As a freelance writer, there are many temptations as far as finding jobs. Bidding websites are one of those many temptations. All these companies looking for work, there has to be a great opportunity out there!

I had been agonizing over signing up for Elance (www.elance.com/) for quite a while, one of the main reasons being the high cost. This bidding website makes it so that unless you sign up for the highest priced package, it makes you feel like you are not getting the best quality job leads.

I signed up for the middle package hoping to get a glance at what the website actually is all about.

It took some time to sort out how things worked. You have to fill out a decent profile in order to even get a glance from employers. After setting up an intricate profile, I began to browse many of the jobs available.
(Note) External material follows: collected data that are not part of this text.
HF₂⁻ attack on a SiH₃-SnH₃ cluster representing SiGeSn with Si–Sn bond rupture in aqueous medium	3 further explicit waters, etchant at 1 mol/L, associative path	LC-ωPBE-D3(BJ)/SMD//B3LYP-D4	this method missed its lab check	Gibbs free energy of association of the separated reactants into the reactant complex at 25 °C 30.0 kJ/mol; ΔG‡(TS1) vs. separated reactants (Si–F formation, 25 °C) 66.2 kJ/mol; G_rel of the 1st intermediate (adduct, T = 25 °C, referenced to separated reactants) 61.3 kJ/mol; G_rel of intermediate 2 after bond scission and attachment of a new group to the center (25 °C, reference: separated reactants) 64.9 kJ/mol; Gibbs free energy of intermediate 3 (bond cleaved, new group on the central atom) relative to the separated reactants at 25 °C 54.7 kJ/mol; ΔG_TS4 relative to the sum of the isolated reactants (H transfer, T = 25 °C) 61.3 kJ/mol
combined attack of H₃PO₄(aq) and H₃O⁺(aq) that cleaves the Si–N bond in silicon nitride modeled as the cluster Si(OH)₃-N(SiH₃)₂	3 further explicit waters, etchant at 1 mol/L, its parts already together, associative path	r²SCAN-D4/SMD//B3LYP-D4	this method missed its lab check	Gibbs free energy of association of the separated reactants into the reactant complex at 25 °C 8.6 kJ/mol; ΔG‡(TS1) vs. separated reactants (Si–O formation, 25 °C) 52.1 kJ/mol; free energy of the adduct intermediate relative to the isolated reactants at 25 °C 21.5 kJ/mol; Gibbs energy of the Si–N cleavage transition state (TS2) at 25 °C measured from the reactants at infinite separation 28.3 kJ/mol; Gibbs free energy of the product complex relative to the separated reactants at 25 °C -25.0 kJ/mol
breaking of the germanium–germanium bond in GeH(SiH₃)₂-GeH₃ (a molecular model of SiGe) by the OH⁻ ion in water	3 further explicit waters, etchant at 1 mol/L, direct path with no adduct	ωB97M-V/C-PCM//B3LYP-D4	this method missed its lab check	Gibbs free energy of association of the separated reactants into the reactant complex at 25 °C 46.7 kJ/mol; G_TS1 − ΣG(isolated reactants) at 25 °C (forming Ge–O and breaking Ge–Ge with H transfer) 83.4 kJ/mol; G(intermediate) − G(separated reactants) at 25 °C (bond broken, new group on the center) 75.9 kJ/mol; G(TS2) − G(separated reactants) for H transfer at 25 °C 105.9 kJ/mol; Gibbs free energy of the product complex relative to the separated reactants at 25 °C 53.4 kJ/mol
the aqueous cleavage of the Si-N bond of Si(CH3)(OH)2-NHSiH3 (a cluster model of SiCN) by acid hydrolysis with H3O⁺	3 further explicit waters, etchant at 1 mol/L, associative path	LC-ωPBE-D3(BJ)/SMD//B3LYP-D4	this method missed its lab check	Gibbs free energy of association of the separated reactants into the reactant complex at 25 °C 22.0 kJ/mol; ΔG‡(TS1) vs. separated reactants (Si–O formation, 25 °C) 44.2 kJ/mol; free energy of the adduct intermediate relative to the isolated reactants at 25 °C 28.5 kJ/mol; ΔG_TS2 (Si-N breaking + H transfer, T = 25 °C, relative to the free reactants) 41.4 kJ/mol; Gibbs free energy of the product complex relative to the separated reactants at 25 °C -27.4 kJ/mol
water-induced Ge–Sn bond scission in aqueous GeH₃-SnH₃ (a molecular model of GeSn)	3 further explicit waters, in pure water, direct path with no adduct	ωB97M-V/C-PCM//B3LYP-D4	this method missed its lab check	Gibbs free energy of association of the separated reactants into the reactant complex at 25 °C 34.9 kJ/mol; G(intermediate) − G(separated reactants) at 25 °C (bond broken, new group on the center) 147.1 kJ/mol; G(TS2) − G(separated reactants) for H transfer at 25 °C 142.5 kJ/mol; Gibbs free energy of the product complex relative to the separated reactants at 25 °C 58.8 kJ/mol
aqueous oxidation of the Si-H bond of Si(OSiH3)(SiH3)2-H (a cluster model of silicon's native oxide) by peracetic acid	3 further explicit waters, etchant at 1 mol/L, multistep oxidation	LC-ωPBE-D3(BJ)/SMD//B3LYP-D4	this method missed its lab check	Gibbs free energy of association of the separated reactants into the reactant complex at 25 °C 24.2 kJ/mol; ΔG‡(TS1) relative to separated reactants (Si–O formation + 2 H transfers, 25 °C) 65.8 kJ/mol; free energy of the adduct intermediate relative to the isolated reactants at 25 °C 56.4 kJ/mol; ΔG(TS2) vs. separated reactants (O–H formation, Si–H and O–O scission, H transfer, 25 °C) 117.9 kJ/mol; Gibbs free energy of the product complex relative to the separated reactants at 25 °C -420.9 kJ/mol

Most of the job offers were, in fact, content article requests. If I had wanted to write articles for websites, I would have gone through my usual routines for free. Still, there were some requests for ebooks and other writing work so I tried to apply for some.

I applied for four or five different jobs at this place. I was rewarded for one but because I didn’t understand how the system worked, I was never paid for my work.

It seems that your work is also transferred through Elance. Once this happens you then send an invoice, etc. I didn’t understand this and submitted the work directly to someone’s email address. It wasn’t a hard job, just some ideas but still, a reply saying they didn’t like it would have been sufficient. To simply not have heard from them again felt like being ripped off.

This drastically changed my view of Elance of course, but I won’t hold that against the company because of someone completely unrelated.

Other jobs were for content articles, of which most of the other people applying were from other countries and were only going to charge $6.00 an article or so. My high quality articles were not appealing enough and most of my bids became declined. “Too high a bid.” That seemed to be a common reply.

To be honest, I couldn’t get comfortable being visibly competitive with other writers. I like keeping out of the way. As a writer, I want to get in, submit my proposal and only know if I get the job. I don’t like seeing other people’s bids as well.

Maybe there is a trick to this but actually seeing other people’s bids just made it feel like writing something to the bidders. Many of them applying for English writing jobs couldn’t speak English. Some were from the United States but put in bids for the same low prices as those in other countries. I wanted to cry out, “Come on! You can do better than this!”

One insulting offer for work stated, “I need 100 articles and I don’t expect to pay more than $6.00 for each.”

Someone obviously was very pompous about what they wanted. I expect they would get what they pay for, if they actually pay at all.

Okay, so none of this is actually the fault of Elance, though I do wish Elance would regulate this.

Elance itself is too expensive for my taste and I discontinued my subscription after the first month. I couldn’t see paying something like $40 a month to only get offers I could have gotten for free in other places. I do grant that there are higher paying gigs within the realms of Elance but they were few and far in-between.